Use the mailing list message about the quality of statistical software to answer these, marking your answers the same way.
(a) On what date was the message sent?
(b) Whose work does it point to for examples of serious quality issues?
(c) Which pages of the American Economic Review does the cited article cover?

Text passage –
★ ★ ★ ★ ★ ★ ★

POLMETH Archives

Political Methodology Society

POLMETH@LISTSERV.WUSTL.EDU

Options: Use Forum View

Use Monospaced Font
Show Text Part by Default
Show All Mail Headers

Message: [<< First] [< Prev] [Next >] [Last >>]
Topic: [<< First] [< Prev] [Next >] [Last >>]
Author: [<< First] [< Prev] [Next >] [Last >>]

Print Reply
Subject:
From:
Jasjeet Singh Sekhon <[log in to unmask]>
Reply To:
Political Methodology Society <[log in to unmask]>
Date:
Fri, 6 Oct 2006 13:29:36 -0700
Content-Type:
text/plain
Parts/Attachments:
text/plain (94 lines)
Neal and Jake raise a good point regarding the quality of code written
by most social scientists.  But the quality of professional
statistical software also leaves much to be desired. For examples of
serious quality issues see the work of B. D. McCullough including his
2003 AER article with Vinod.  In this article, a large number of
software packages give a solution when none exists because of
quasi-complete separation in a probit regression. The probit
likelihood under the usual identifying assumptions is globally concave
hence it is considered an easy optimization problem.  And
quasi-complete separation is easy to check for with analytical first
and second derivatives or with a good implementation of a modern
numerical derivative algorithm.  If these packages fail with probit,
forget about more complicated problems. "Verifying the Solution from a
Nonlinear Solver: A Case Study," American Economic Review 93(3),
873-892, 2003.

★ ★ ★ ★ ★ ★ ★

Data –

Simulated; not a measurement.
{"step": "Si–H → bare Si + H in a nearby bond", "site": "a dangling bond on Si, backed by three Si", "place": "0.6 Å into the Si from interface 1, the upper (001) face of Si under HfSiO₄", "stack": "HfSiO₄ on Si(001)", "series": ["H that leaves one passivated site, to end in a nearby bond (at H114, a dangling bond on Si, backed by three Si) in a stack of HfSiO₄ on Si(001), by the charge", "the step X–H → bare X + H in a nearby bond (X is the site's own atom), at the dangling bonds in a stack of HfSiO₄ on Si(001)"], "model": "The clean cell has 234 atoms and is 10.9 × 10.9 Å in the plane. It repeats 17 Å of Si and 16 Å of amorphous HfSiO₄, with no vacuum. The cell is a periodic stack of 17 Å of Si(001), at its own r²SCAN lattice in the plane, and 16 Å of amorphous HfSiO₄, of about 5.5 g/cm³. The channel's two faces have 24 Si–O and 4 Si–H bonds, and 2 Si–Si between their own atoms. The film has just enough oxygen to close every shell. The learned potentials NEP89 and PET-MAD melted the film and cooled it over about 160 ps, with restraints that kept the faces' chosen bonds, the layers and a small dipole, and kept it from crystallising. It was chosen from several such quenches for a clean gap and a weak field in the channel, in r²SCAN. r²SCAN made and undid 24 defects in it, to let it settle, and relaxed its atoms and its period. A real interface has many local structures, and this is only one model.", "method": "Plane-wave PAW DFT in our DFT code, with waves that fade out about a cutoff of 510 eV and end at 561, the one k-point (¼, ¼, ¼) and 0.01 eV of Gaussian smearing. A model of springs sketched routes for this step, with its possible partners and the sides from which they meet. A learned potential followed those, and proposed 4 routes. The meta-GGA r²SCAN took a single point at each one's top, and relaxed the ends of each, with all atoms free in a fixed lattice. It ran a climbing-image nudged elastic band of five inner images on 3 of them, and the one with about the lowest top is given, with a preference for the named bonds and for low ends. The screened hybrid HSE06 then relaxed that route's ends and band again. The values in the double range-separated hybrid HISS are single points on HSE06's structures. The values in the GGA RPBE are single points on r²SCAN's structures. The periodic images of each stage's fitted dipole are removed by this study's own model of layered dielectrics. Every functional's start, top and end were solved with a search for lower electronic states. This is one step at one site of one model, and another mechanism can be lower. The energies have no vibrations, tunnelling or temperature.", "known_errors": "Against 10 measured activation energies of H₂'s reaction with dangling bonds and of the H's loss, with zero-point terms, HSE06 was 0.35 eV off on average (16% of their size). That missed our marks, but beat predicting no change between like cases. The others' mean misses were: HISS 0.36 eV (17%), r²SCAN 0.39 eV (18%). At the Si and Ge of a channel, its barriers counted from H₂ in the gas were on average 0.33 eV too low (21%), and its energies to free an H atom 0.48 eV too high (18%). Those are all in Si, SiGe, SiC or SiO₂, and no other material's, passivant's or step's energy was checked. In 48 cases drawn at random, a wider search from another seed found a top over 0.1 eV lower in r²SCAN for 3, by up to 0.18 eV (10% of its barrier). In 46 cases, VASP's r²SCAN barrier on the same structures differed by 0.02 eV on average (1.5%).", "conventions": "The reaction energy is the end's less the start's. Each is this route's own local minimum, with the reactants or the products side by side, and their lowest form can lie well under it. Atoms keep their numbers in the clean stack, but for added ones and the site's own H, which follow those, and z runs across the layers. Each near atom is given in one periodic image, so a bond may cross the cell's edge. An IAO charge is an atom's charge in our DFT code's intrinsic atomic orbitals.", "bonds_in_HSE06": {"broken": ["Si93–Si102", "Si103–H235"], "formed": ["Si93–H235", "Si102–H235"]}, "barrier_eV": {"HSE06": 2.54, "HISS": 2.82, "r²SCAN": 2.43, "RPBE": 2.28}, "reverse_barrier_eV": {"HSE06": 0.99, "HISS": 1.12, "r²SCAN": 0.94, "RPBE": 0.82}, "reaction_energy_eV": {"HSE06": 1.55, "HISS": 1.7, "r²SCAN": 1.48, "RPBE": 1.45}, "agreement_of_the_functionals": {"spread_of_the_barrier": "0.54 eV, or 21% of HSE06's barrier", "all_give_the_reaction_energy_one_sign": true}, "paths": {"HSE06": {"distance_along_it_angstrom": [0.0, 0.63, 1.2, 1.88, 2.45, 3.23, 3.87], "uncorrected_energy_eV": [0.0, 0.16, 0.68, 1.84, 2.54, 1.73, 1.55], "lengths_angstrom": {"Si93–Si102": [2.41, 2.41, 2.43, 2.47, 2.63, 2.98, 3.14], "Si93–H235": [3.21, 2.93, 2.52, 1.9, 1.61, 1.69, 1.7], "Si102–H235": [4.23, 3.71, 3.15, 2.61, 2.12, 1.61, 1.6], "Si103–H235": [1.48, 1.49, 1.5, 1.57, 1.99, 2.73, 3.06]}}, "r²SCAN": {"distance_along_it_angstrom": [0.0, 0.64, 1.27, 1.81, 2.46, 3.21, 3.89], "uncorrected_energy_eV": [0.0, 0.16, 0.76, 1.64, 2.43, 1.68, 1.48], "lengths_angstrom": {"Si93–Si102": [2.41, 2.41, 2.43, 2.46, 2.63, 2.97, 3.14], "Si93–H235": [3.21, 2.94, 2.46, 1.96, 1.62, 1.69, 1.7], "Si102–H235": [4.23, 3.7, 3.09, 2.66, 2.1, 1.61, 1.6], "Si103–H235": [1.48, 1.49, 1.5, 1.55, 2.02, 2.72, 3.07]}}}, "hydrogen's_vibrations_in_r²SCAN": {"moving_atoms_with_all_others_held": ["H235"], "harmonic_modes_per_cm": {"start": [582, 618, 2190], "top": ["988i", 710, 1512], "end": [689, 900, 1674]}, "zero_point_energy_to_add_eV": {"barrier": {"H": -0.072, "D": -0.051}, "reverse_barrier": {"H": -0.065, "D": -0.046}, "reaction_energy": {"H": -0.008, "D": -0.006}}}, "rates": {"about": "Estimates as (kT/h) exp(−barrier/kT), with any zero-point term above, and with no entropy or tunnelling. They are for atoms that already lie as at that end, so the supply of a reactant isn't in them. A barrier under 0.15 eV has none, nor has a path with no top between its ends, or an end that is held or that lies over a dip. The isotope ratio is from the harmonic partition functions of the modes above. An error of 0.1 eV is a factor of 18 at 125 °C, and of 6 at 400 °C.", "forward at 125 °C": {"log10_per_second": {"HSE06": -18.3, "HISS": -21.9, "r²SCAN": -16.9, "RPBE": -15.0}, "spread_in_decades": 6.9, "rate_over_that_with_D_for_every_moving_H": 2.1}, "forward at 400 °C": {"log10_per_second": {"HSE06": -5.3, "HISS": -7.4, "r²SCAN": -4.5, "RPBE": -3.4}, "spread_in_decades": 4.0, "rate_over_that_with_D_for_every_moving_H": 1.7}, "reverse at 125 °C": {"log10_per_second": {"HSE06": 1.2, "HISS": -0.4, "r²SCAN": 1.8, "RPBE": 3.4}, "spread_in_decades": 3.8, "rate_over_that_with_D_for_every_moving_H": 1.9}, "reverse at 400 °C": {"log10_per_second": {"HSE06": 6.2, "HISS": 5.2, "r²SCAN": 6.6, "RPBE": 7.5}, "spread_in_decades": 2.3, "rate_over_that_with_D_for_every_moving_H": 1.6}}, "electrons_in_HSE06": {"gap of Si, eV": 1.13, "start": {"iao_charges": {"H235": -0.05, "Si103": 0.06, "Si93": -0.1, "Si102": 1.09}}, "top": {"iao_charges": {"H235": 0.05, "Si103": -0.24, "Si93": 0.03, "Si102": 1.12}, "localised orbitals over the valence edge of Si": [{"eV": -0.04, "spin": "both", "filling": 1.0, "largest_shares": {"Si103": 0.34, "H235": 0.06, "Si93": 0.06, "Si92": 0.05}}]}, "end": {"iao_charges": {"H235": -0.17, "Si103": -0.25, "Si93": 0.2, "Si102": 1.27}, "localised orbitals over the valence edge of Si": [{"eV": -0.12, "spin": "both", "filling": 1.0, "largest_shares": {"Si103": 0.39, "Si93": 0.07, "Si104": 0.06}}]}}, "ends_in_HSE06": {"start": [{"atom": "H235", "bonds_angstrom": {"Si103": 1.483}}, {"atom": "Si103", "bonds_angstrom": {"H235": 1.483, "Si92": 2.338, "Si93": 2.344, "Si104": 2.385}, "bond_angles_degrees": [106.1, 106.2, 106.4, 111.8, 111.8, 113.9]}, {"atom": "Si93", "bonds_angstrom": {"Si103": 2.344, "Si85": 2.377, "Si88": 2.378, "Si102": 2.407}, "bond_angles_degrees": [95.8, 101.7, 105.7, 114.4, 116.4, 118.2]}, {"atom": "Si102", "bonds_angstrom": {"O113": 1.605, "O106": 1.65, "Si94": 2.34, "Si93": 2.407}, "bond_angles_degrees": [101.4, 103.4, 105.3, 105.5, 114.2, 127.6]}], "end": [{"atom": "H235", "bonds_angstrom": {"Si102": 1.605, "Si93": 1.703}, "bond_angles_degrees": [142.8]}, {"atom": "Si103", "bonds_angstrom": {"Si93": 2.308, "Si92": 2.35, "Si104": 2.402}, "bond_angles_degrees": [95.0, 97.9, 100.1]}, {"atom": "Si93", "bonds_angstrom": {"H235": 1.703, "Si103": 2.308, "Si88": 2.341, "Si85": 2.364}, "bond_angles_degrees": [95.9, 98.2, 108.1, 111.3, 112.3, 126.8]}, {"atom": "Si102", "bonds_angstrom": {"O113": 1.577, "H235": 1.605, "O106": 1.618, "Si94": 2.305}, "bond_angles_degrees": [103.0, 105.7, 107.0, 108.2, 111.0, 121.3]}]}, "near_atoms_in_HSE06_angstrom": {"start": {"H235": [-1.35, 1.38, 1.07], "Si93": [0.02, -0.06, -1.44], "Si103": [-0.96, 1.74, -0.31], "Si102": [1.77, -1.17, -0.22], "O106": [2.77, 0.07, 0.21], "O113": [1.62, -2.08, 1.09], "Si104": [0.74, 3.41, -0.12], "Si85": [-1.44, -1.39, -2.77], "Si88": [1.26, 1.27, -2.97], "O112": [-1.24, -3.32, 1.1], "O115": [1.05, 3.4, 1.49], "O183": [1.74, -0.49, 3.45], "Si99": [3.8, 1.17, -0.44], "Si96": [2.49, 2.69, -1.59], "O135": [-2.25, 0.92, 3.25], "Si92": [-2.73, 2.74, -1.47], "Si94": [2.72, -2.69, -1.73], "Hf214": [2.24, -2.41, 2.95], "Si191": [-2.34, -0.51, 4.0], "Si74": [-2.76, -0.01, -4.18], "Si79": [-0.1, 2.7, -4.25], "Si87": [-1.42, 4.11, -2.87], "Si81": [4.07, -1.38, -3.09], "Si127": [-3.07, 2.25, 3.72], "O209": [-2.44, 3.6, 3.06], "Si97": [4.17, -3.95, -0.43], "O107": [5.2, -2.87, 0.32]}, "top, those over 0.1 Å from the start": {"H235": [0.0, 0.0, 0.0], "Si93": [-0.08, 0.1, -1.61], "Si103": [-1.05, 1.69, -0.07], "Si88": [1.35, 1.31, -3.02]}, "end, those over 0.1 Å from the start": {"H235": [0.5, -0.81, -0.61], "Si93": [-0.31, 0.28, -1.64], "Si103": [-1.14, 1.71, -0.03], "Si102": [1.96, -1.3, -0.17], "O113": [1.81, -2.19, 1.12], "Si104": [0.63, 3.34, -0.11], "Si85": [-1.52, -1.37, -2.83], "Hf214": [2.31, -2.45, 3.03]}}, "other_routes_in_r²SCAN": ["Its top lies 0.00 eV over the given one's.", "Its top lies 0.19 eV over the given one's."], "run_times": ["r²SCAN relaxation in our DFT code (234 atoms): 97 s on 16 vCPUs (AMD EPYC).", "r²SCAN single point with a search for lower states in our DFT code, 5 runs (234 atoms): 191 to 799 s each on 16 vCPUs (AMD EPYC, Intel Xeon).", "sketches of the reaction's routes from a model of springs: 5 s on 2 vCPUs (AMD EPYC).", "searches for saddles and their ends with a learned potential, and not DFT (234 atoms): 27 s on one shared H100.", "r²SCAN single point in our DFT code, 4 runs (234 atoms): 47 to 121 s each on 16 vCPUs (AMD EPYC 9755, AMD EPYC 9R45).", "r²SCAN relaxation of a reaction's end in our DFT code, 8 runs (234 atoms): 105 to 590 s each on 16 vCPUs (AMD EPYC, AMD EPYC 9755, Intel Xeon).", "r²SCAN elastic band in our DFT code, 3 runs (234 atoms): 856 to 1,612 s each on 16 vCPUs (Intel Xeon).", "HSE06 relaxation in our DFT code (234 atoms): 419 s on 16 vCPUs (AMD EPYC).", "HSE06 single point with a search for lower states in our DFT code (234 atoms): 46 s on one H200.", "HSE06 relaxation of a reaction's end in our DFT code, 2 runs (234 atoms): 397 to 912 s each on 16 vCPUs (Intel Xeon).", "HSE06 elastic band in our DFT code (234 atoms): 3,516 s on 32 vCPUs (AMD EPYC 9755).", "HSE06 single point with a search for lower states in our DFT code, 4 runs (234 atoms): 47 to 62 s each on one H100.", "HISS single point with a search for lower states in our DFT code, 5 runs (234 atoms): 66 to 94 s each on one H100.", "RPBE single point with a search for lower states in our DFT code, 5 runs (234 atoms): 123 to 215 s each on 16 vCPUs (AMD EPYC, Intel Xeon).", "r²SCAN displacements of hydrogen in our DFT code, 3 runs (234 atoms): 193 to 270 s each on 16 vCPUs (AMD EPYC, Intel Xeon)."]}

★ ★ ★ ★ ★ ★ ★

Solution for this exercise –
(a) Friday, October 6, 2006
(b) B. D. McCullough's
(c) Pages 873-892